● **Exercise prompt**
Reproduce, exactly and in full, only the lines below from the one containing "Ga 2.702 3.91 6.988" through the one containing "Ga6N3P2As (Pm), relaxed".

● **Data for this exercise**
Relaxed structures: RhAu5

In RhAu5, every Rh atom was replaced by Ru or Ir. Each began in the structure of RhAu5, and the atoms and the lattice relaxed within its symmetry.

RhAu5 (C2/m), relaxed in PBEsol (our DFT code) (doubtful: the k-mesh, or the interpolation on it, may be too coarse):
{"group": "C2/m", "cell": {"a": 12.244, "b": 2.841, "c": 5.833, "beta": 103.91}, "sites": [["Au", "2c", 0, 0, 0.5], ["Au", "4i", 0.1626, 0.5, 0.8369], ["Au", "4i", 0.1655, 0.5, 0.3271], ["Rh", "2a", 0, 0, 0]]}

RhAu5 (C2/m), relaxed in N12 (VASP) (doubtful: the k-mesh, or the interpolation on it, may be too coarse):
{"group": "C2/m", "cell": {"a": 12.343, "b": 2.858, "c": 5.86, "beta": 103.84}, "sites": [["Au", "2b", 0, 0.5, 0], ["Au", "4i", 0.1626, 0, 0.3369], ["Au", "4i", 0.1654, 0, 0.8271], ["Rh", "2d", 0, 0.5, 0.5]]}

RhAu5 (C2/m), relaxed in HSE06 (our DFT code) (doubtful: the k-mesh, or the interpolation on it, may be too coarse):
{"group": "C2/m", "cell": {"a": 12.418, "b": 2.852, "c": 5.88, "beta": 103.79}, "sites": [["Au", "2c", 0, 0, 0.5], ["Au", "4i", 0.162, 0.5, 0.8369], ["Au", "4i", 0.1652, 0.5, 0.3261], ["Rh", "2a", 0, 0, 0]]}

RuAu5 (C2/m), relaxed in PBEsol (our DFT code) (doubtful: the k-mesh, or the interpolation on it, may be too coarse):
{"group": "C2/m", "cell": {"a": 12.418, "b": 2.779, "c": 5.871, "beta": 103.68}, "sites": [["Au", "2c", 0, 0, 0.5], ["Au", "4i", 0.1616, 0.5, 0.8376], ["Au", "4i", 0.1656, 0.5, 0.3257], ["Ru", "2a", 0, 0, 0]]}

RuAu5 (C2/m), relaxed in N12 (VASP) (doubtful: the k-mesh, or the interpolation on it, may be too coarse):
{"group": "C2/m", "cell": {"a": 12.532, "b": 2.793, "c": 5.888, "beta": 103.58}, "sites": [["Au", "2b", 0, 0.5, 0], ["Au", "4i", 0.1618, 0, 0.3374], ["Au", "4i", 0.1655, 0, 0.826], ["Ru", "2d", 0, 0.5, 0.5]]}

RuAu5 (C2/m), relaxed in HSE06 (our DFT code) (doubtful: the k-mesh, or the interpolation on it, may be too coarse):
{"group": "C2/m", "cell": {"a": 12.432, "b": 2.803, "c": 5.968, "beta": 103.79}, "sites": [["Au", "2b", 0, 0.5, 0], ["Au", "4i", 0.1609, 0, 0.3384], ["Au", "4i", 0.1652, 0, 0.8248], ["Ru", "2d", 0, 0.5, 0.5]]}

IrAu5 (C2/m), spin-polarized, relaxed in PBEsol (our DFT code) (doubtful: the k-mesh, or the interpolation on it, may be too coarse):
{"group": "C2/m", "cell": {"a": 12.386, "b": 2.812, "c": 5.848, "beta": 103.75}, "sites": [["Au", "2c", 0, 0, 0.5], ["Au", "4i", 0.1622, 0.5, 0.8363], ["Au", "4i", 0.1663, 0.5, 0.3273], ["Ir", "2a", 0, 0, 0]]}

IrAu5 (C2/m), spin-polarized, relaxed in N12 (VASP) (doubtful: the k-mesh, or the interpolation on it, may be too coarse):
{"group": "C2/m", "cell": {"a": 12.517, "b": 2.825, "c": 5.858, "beta": 103.58}, "sites": [["Au", "2b", 0, 0.5, 0], ["Au", "4i", 0.1623, 0, 0.3362], ["Au", "4i", 0.1661, 0, 0.8275], ["Ir", "2d", 0, 0.5, 0.5]]}

IrAu5 (C2/m), spin-polarized, relaxed in HSE06 (our DFT code) (doubtful: the k-mesh, or the interpolation on it, may be too coarse):
{"group": "C2/m", "cell": {"a": 12.6, "b": 2.818, "c": 5.885, "beta": 103.39}, "sites": [["Au", "2c", 0, 0, 0.5], ["Au", "4i", 0.1618, 0.5, 0.8363], ["Au", "4i", 0.1661, 0.5, 0.3269], ["Ir", "2a", 0, 0, 0]]}
Relaxed structures: NbReS2Se2

Hydrostatic pressure was applied to NbReS2Se2. The atoms and the lattice relaxed at each pressure.

NbReS2Se2 (R3m), at 1 GPa, relaxed in PBE+D3(BJ) (VASP):
{"group": "R3m", "cell": {"a": 3.301, "c": 34.817}, "sites": [["Nb", "3a", 0, 0, 0.4966], ["Re", "3a", 0, 0, 0.9997], ["S", "3a", 0, 0, 0.2918], ["S", "3a", 0, 0, 0.7856], ["Se", "3a", 0, 0, 0.3808], ["Se", "3a", 0, 0, 0.8796]]}

NbReS2Se2 (R3m), at 2 GPa, relaxed in PBE+D3(BJ) (VASP):
{"group": "R3m", "cell": {"a": 3.288, "c": 34.561}, "sites": [["Nb", "3a", 0, 0, 0.4967], ["Re", "3a", 0, 0, 0.9995], ["S", "3a", 0, 0, 0.2912], ["S", "3a", 0, 0, 0.7853], ["Se", "3a", 0, 0, 0.3812], ["Se", "3a", 0, 0, 0.8802]]}

NbReS2Se2 (R3m), at 3 GPa, relaxed in PBE+D3(BJ) (VASP):
{"group": "R3m", "cell": {"a": 3.275, "c": 34.347}, "sites": [["Nb", "3a", 0, 0, 0.5032], ["Re", "3a", 0, 0, 0.0006], ["S", "3a", 0, 0, 0.215], ["S", "3a", 0, 0, 0.7094], ["Se", "3a", 0, 0, 0.1194], ["Se", "3a", 0, 0, 0.6185]]}
Relaxed structures: Al6N3P2As

Superlattices of Al6N3P2As and Ga6N3P2As were built with (010) interfaces. Each has n planes of Al and then n of Ga, and n was varied. Indices refer to the conventional cell of the ordered crystal (Pm). Each stands free: its atoms and lattice relaxed, so the two kinds of layer share one in-plane lattice. The two pure crystals are given unstrained, in the same structure.

Al6N3P2As (Pm), relaxed in PBEsol (VASP):
{"group": "Pm", "cell": {"a": 6.09, "b": 3.466, "c": 8.46, "beta": 91.77}, "sites": [["Al", "1a", 0.04, 0, 0.053], ["Al", "1a", 0.3701, 0, 0.6387], ["Al", "1a", 0.6293, 0, 0.3288], ["Al", "1b", 0.2152, 0.5, 0.3342], ["Al", "1b", 0.4328, 0.5, 0.9601], ["Al", "1b", 0.7855, 0.5, 0.6905], ["As", "1a", 0.0292, 0, 0.7709], ["N", "1a", 0.3428, 0, 0.4117], ["N", "1b", 0.1797, 0.5, 0.1075], ["N", "1b", 0.4807, 0.5, 0.7264], ["P", "1a", 0.6488, 0, 0.0584], ["P", "1b", 0.846, 0.5, 0.4199]]}

Al3Ga3N3P2As (Pm), 1 + 1 superlattice, relaxed in PBEsol (VASP):
{"group": "Pm", "cell": {"a": 6.115, "b": 3.515, "c": 8.513, "beta": 91.27}, "sites": [["Al", "1b", 0.2231, 0.5, 0.3121], ["Al", "1b", 0.5508, 0.5, 0.0344], ["Al", "1b", 0.7845, 0.5, 0.6688], ["As", "1a", 0.9867, 0, 0.2328], ["Ga", "1a", 0.3644, 0, 0.6699], ["Ga", "1a", 0.6466, 0, 0.3598], ["Ga", "1a", 0.9561, 0, 0.9547], ["N", "1a", 0.6665, 0, 0.5921], ["N", "1b", 0.5216, 0.5, 0.2644], ["N", "1b", 0.8021, 0.5, 0.8938], ["P", "1a", 0.3406, 0, 0.9373], ["P", "1b", 0.1569, 0.5, 0.5799]]}

Al3Ga3N3P2As (P1), 2 + 2 superlattice, relaxed in PBEsol (VASP):
24
Lattice="-0.1632 6.1249 0.0015 -0.0005 0.0018 7.0094 8.5275 0.0369 -0.0006" pbc="T T T"
Ga 0.367 0.238 0.011
Ga 5.409 2.212 0.009
Ga 2.823 1.277 1.745
N 0.851 1.121 1.785
Ga 8.175 2.852 1.774
N 6.119 2.955 1.791
Ga 5.714 4.871 1.778
P 3.416 5.152 1.764
As 6.555 0.165 3.531
Al 0.406 0.285 3.502
Al 5.407 2.26 3.505
Al 2.728 3.847 3.523
P 0.443 4.036 3.545
N 3.488 2.119 3.555
N 0.871 1.162 5.216
Al 8.139 2.735 5.234
N 6.174 2.959 5.209
Al 5.742 4.793 5.235
P 3.444 5.193 5.24
Al 2.796 1.328 5.258
As 6.534 0.119 6.986
N 3.441 2.087 6.97
Ga 2.702 3.91 6.988
P 0.416 4.002 6.974

Ga6N3P2As (Pm), relaxed in PBEsol (VASP):
{"group": "Pm", "cell": {"a": 6.155, "b": 3.537, "c": 8.593, "beta": 90.95}, "sites": [["As", "1a", 0.0131, 0, 0.7663], ["Ga", "1a", 0.0417, 0, 0.0417], ["Ga", "1a", 0.3567, 0, 0.643], ["Ga", "1a", 0.633, 0, 0.3312], ["Ga", "1b", 0.2062, 0.5, 0.3335], ["Ga", "1b", 0.4607, 0.5, 0.9686], ["Ga", "1b", 0.7867, 0.5, 0.6841], ["N", "1a", 0.3393, 0, 0.4133], ["N", "1b", 0.1873, 0.5, 0.1023], ["N", "1b", 0.4784, 0.5, 0.7321], ["P", "1a", 0.6585, 0, 0.0661], ["P", "1b", 0.8384, 0.5, 0.4177]]}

● **Exercise response**
Ga 2.702 3.91 6.988
P 0.416 4.002 6.974

Ga6N3P2As (Pm), relaxed in PBEsol (VASP):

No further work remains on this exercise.